+++ Exercise text +++

Yet as much as we try to insulate ourselves from death's cold realities, our culture seems enamored with it.  It has become the constant theme in our TV shows, movies, music, and literature.  It is something we just cannot avoid.  And maybe we shouldn't avoid it. That is why funerals are good for us. They force us to contemplate the meaning of life. 

 

Sorrow is better than laughter, because sober reflection is good for the heart. The heart of the wise is in the house of mourning, but the heart of fools is in the house of merrymaking. (Ec 7:2-4)

 

Frivolous merrymaking leads to foolishness. Fools are less likely to engage in serious reflection and they miss the profound lessons of life. Why is sober reflection particularly difficult for some? Because it takes courage to confront painful issues- but it is worth the effort.  Solomon has demonstrated that he is not averse to hard questions about life.  His courageous wisdom leads us to ponder these issues.

 

And what is the house of mourning?  According to Jewish Law, the deceased must be buried the same day as their death.  Following this, a meal of condolence was provided for those who mourn.  For one week following the burial, the house of mourning would host friends and family.  Traditionally there was no grooming, marital relations, entertain, or study during that week, and sometimes the mourners would wait thirty days before cutting their hair.  Prayers were offered, the Torah was read, and memorial candles lit.  Professional musicians would provide somber music and chant dirges.  This was a time for sober reflection.  Mourning was a time to consider the life of the deceased, appreciate the contributions they made, and reflect on how much they will be missed.  The house of mourning  is in stark contrast to the house of merrymaking- and far more beneficial.

+++

### Problem set
A - Decide whether each of these statements agrees with the text on mourning, answering yes or no and quoting the words that decide it: (i) Under Jewish Law, burial takes place on the day of death. (ii) The house of mourning received friends and family for two weeks after the burial. (iii) Solomon is unwilling to face hard questions about life.
B - According to the text on mourning, who would provide somber music and chant dirges?

+++ Source data +++

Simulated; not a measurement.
{"fragment": "PF2", "formula": "PF2", "face": "Ir(111)", "about": "Part of a network of reactions for the thermal atomic layer deposition of Ir on itself. The slab was cut from the crystal at rev-vdW-DF2's lattice (a = 3.859 Å), and is 11.1 Å thick, with its lowest 67% of atoms held. In rev-vdW-DF2's tests of this slab with Cl, CO and an adatom, a finer k-mesh than the energies' moved an energy of adsorption by up to 0.02 eV (1.0%), a wider cell (where the site was the same) by 0.05 eV (2.3%), and more held layers by 0.06 eV (2.9%), where the percentages are of those energies' mean size.", "method": "Plane-wave PAW DFT. rev-vdW-DF2 made the structures and vibrations, from starts that learned potentials proposed, and r²SCAN+rVV10, optB88-vdW and RPBE are single points on those structures. optB88-vdW is close kin to rev-vdW-DF2, so their agreement shows little, and RPBE has no dispersion, so it binds large fragments too weakly. A star marks what is adsorbed. Each fragment is alone in its cell on a clean face, where a film that grows is crowded and rough. Energies are electronic, with no zero-point energy unless they say so. The slab is Ir96, with its lowest 64 atoms held, in a cell of 1.03 nm² by 27.5 Å, with a dipole correction. Its k-mesh is 2×2 shifted for structures and 3×3 shifted for energies, which are extrapolated from a Gaussian smearing of 0.2 eV. Each energy had a search for lower electronic states. rev-vdW-DF2's also tested for a magnet, and the other methods have spin only where it found one. Free molecules and solids were relaxed in rev-vdW-DF2 too, in cells and meshes of their own, and each method has one cutoff for them and the slab. Atoms count as bonded within 1.22 times the sum of their covalent radii plus 0.1 Å, and hollows of different stacking aren't told apart.", "search": "The learned potential PET-MAD relaxed 112 starts, which were made by docking it at random sites. It then tried 64 changes to the lowest. Another learned potential relaxed 144 more starts. DFT relaxed 3 of the proposed structures.", "known_errors": ["Against 9 binding energies of H, O and small molecules on Ru, Rh and Ir, derived from measurements, the mean absolute error was 0.33 eV (29% of the mean size) in rev-vdW-DF2, 0.49 (43%) in r²SCAN+rVV10, 0.33 (29%) in optB88-vdW and 0.29 (25%) in RPBE. In rev-vdW-DF2, all of them were too strong. RPBE's error is mostly that of NH₃ and two alkanes, which it binds too weakly or not at all. In rev-vdW-DF2, 7 differences between them of over 0.2 eV (0.61 on average) were 25% off, and 100% had the right sign. So rev-vdW-DF2 missed our pass mark (0.2 eV and 25%, with differences under 50% off and 85% right in sign). Trends between faces are barely tested. No measured case had a halogen, a precursor or a large ligand, or was on Mo or a compound.", "A random 75 early fragments were searched again, about three times as hard and from another seed. In rev-vdW-DF2 that found a state over 0.1 eV lower (3% of a mean formation energy) in 6 of them, by at most 0.8 eV. The larger ones among them had had about 50 to 65 starts on PET-MAD, where later ones have 112."], "first_starts_that_became_something_else_on_PET-MAD": {"PF* + F*": 13, "2 F* + P*": 2}, "formation_energy_eV": {"reaction": "2 HF(g) + PH3(g) → PF2* + 2.5 H2(g)", "rev-vdW-DF2": -3.02, "r²SCAN+rVV10": -3.46, "optB88-vdW": -3.03, "RPBE": -2.17, "range": "1.29 eV, 44% of their mean size (0.44 eV without RPBE)", "signs": "agree"}, "in_rev-vdW-DF2": {"bonded": "P to 2 Ir", "bonds_to_the_slab_Å": {"P2–Ir(s)": [2.23, 2.23]}, "own_bonds_Å": {"F1–P2": 1.59, "P2–F3": 1.59}, "bader_charge_e": 0.14, "bader_charges_e": {"F1": -0.79, "P2": 1.72, "F3": -0.79}, "work_function_eV": {"clean": 5.75, "with_it": 5.8}, "d_band_centre_of_the_bonded_atoms_when_clean_eV": -2.13, "largest_move_of_a_slab_atom_Å": 0.15, "wavenumbers_cm-1": "64 126 132 183 247 352 426 785 822", "poses_and_their_eV_above_it_on_the_structures_mesh": [["P to 2 Ir", 0.0], ["P to 1 Ir", 1.27]], "structure_Å": "F1 0.00 0.00 2.92; P2 0.00 -1.18 1.85; F3 -0.01 -2.34 2.94; Ir(s) -1.43 -1.19 0.14; Ir(s) 1.42 -1.20 0.14"}, "run_times": ["a search for a fragment's poses with the learned potential PET-MAD (99 atoms): 584 s on 16 vCPUs (AMD EPYC).", "relaxations with a learned potential, and not DFT (99 atoms): 18 s on one shared H100.", "rev-vdW-DF2 relaxation of a slab, 4 runs (96 to 99 atoms): 58 to 200 s each on 16 vCPUs (AMD EPYC).", "rev-vdW-DF2 single point on a slab, with a search for lower electronic states, 3 runs (96 to 99 atoms): 30 to 756 s each on 16 vCPUs (AMD EPYC).", "r²SCAN+rVV10 single point on a slab, with a search for lower electronic states, 2 runs (96 to 99 atoms): 206 to 455 s each on 16 vCPUs (AMD EPYC).", "optB88-vdW single point on a slab, with a search for lower electronic states, 2 runs (96 to 99 atoms): 52 to 125 s each on 16 vCPUs (AMD EPYC).", "RPBE single point on a slab, with a search for lower electronic states, 2 runs (96 to 99 atoms): 39 to 75 s each on 16 vCPUs (AMD EPYC).", "rev-vdW-DF2 force constants of an adsorbate by finite differences in the DFT code (99 atoms): 555 s on 16 vCPUs (Intel Xeon)."]}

+++

### Task-by-task results
A - (i) Yes: "the deceased must be buried the same day as their death". (ii) No: "For one week following the burial, the house of mourning would host friends and family". (iii) No: "he is not averse to hard questions about life".

B - Professional musicians.